Still monumental, but he's reduced it to this sort of very small format, which makes it even more precious.
- What I'm really pleased to see today is that it's not just about execution.
He also has very, very intelligent choices.
That's an excellent composition.
- He talks about the black and the white and using those contrasts, but also the level of detail in the ripple of the water and the leaves on the trees.
I mean, the range of marks is extraordinary.
I mean, he really has got out of it as much as you could possibly get.
- I'm really, really pleased about being shortlisted.
And now I kind of feel like a wee kid in an exam room and I've got the horrible knot in my stomach, and yeah, it's...
I mean, it's great, it's exciting, but it's scary at the same time.
- [Joan] There's nothing monochrome about Kumar's, it's absolutely translucent, isn't it?
- I like his marks.
I think they're just very interesting ways of making light dance on the surface.
He's found a very efficient way of doing that.
- It's a scene you want to go into.
It's fascinating, the way that he's able to extract a sense of a place, and by giving us slightly less information, he allows us to kind of walk straight into the painting.
- It's interesting because you could fall into the trap that it's actually quite freeform and instinctive, which is actually, it's really a very controlled painting.
- He understands that it's not just about his relationship with the canvas.
It's also about other people's relationship with what's on the canvas and he's trying to construct something that is not so tight and so limited that it doesn't allow space for anyone else.
- It feels really good.
It hasn't really sunk in yet, but yeah, excited and all the other things that go with that.
- [Joan] What about Clark's work?
- What I really like about his paintings are there's something comfortable and traditional about them.
And then there are also these great surprises, and I feel like they help refocus and reemphasize certain bits.
- And that lovely slice on the right hand side that he's given us.
It pops forward, not just because of the lines on either side, but he's given the green of the grass a slightly deeper or brighter acidity, and look at the sky.
It's a completely different time of day.
- And the games, visual games he plays with the marks and how to create that incredible distance.
They're the games that enrich our viewing experience rather than being tricks.
And I think that you can see his mind at work as well, which I think it just makes for a very good painting.
- I'm relieved to a certain extent, and well, excited now.
Really excited.
Hope it's gonna happen, you know?
- Philip, Kumar, Clark.
After long and arduous discussion, the judges has decided which one of you will go through to the semifinal.

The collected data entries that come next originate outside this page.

Estimates, from a fitted model

Columns: ML-estimated highest Γ-point phonon frequency [cm⁻¹]; ML-estimated volume modulus [GPa]
NaPrS2: 245 44
ErRuO3: 635 190
Cu6Rb4Te5: 195 27
Nd3CrI3O6: 699 73
VKAs2S6: 475 19
Im-3 CeRu4I12: 225 25
ZrNa2Si4: 468 55
Zr2Ca5Sr3Ge3O18: 821 100
Bi0.08La1.92O3: 526 110
PdSe0.15Te1.85 (P-3m1, #164): 190 65
As2Se: 269 34
Li6SrSe4 (P63mc, #186): 379 38
Dy3HoBr12: 216 19
Ga3Y: 217 73
Ag0.35Sc0.5225Fe0.0275F2: 564 80
SbS2: 427 29
Se3Pt: 235 48
Co2Pr2O7: 668 150
Fm-3m Rb2AgBiCl6: 278 27
TlNbGe3O9 (P-6c2, #188): 982 66
Li4SiO4: 954 90
Rb2PdBr4: 241 12
InNdNa2P2O9: 1077 80
CuSiS3: 595 39
ZnK2SiO4: 941 66
Nd2Rb2Ge3O10: 842 79
Hg0.64Cd0.36Te: 156 41
Ga4ZnSr8N10: 680 90
Ti3SmC2: 600 130
MnCoO2: 498 160
CoKC2: 1665 40
BaZrS: 273 58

{"compound": "BiReO5", "space_group": "P212121", "system": "at 300 K", "method": "ML-DFT-r2SCAN", "phonon thermal conductivity of the isotopically pure crystal [W m-1 K-1]": 0.82}
{"compound": "Nb2 O6 Ta1", "space_group": "P3̄, no. 147", "system": "at T = 300 K", "method": "ML-DFT-r2SCAN", "phonon thermal conductivity of the isotopically pure crystal [W m-1 K-1]": 8.4}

## intermetallic Y<sub>3</sub>PtGa<sub>2</sub> (P4/mmm, no. 123)
ML-r2SCAN meta-GGA results
shear elastic modulus: 35 GPa

## AcCuAs2 (P21/m)
ML-r²SCAN+rVV10 results
shear elastic modulus: 46 GPa

## La<sub>3</sub>Ge<sub>2</sub>Rh (P4/mmm, no. 123)
ML-r2SCAN meta-GGA results
shear elastic modulus: 24 GPa

## strontium iron phosphide SrFe<sub>3</sub>P<sub>17</sub> (C222<sub>1</sub>, no. 20)
ML-r2SCAN meta-GGA results
shear elastic modulus: 89 GPa

## intermetallic Hf<sub>3</sub>In (Pm-3n, no. 223)
ML-r2SCAN meta-GGA results
shear elastic modulus: 61 GPa

## intermetallic LaIr<sub>4</sub>Zn<sub>8</sub> (I4/mmm, no. 139)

- Yes, the judges were very keen to point out that they felt this is the best top three that we've ever had on this program.
So well done for that.
However, they have selected a winner.
And the winner is... Philip Edwards.
(applause) - Yeah, it's all a bit mad.
My immediate reaction was wow, what an enormous compliment from the judges, cause you know, these guys know what they're talking about.
- Philip was our winner today because he made charcoal so much more than what you would expect.
It wasn't a sketch.
It was a completely beautifully formed work of art with this absolute extraordinary contrast between dark and light.
The composition was really innovative.
It told a brilliant story.
So for us, he's someone who's really, really interesting.
He's got the full package.
- It'll take me a while to process it all and let it all sink in.
But I just enjoyed it so much and I genuinely can't wait till the semifinal and I get to go through all this again, cause I had such a good time today.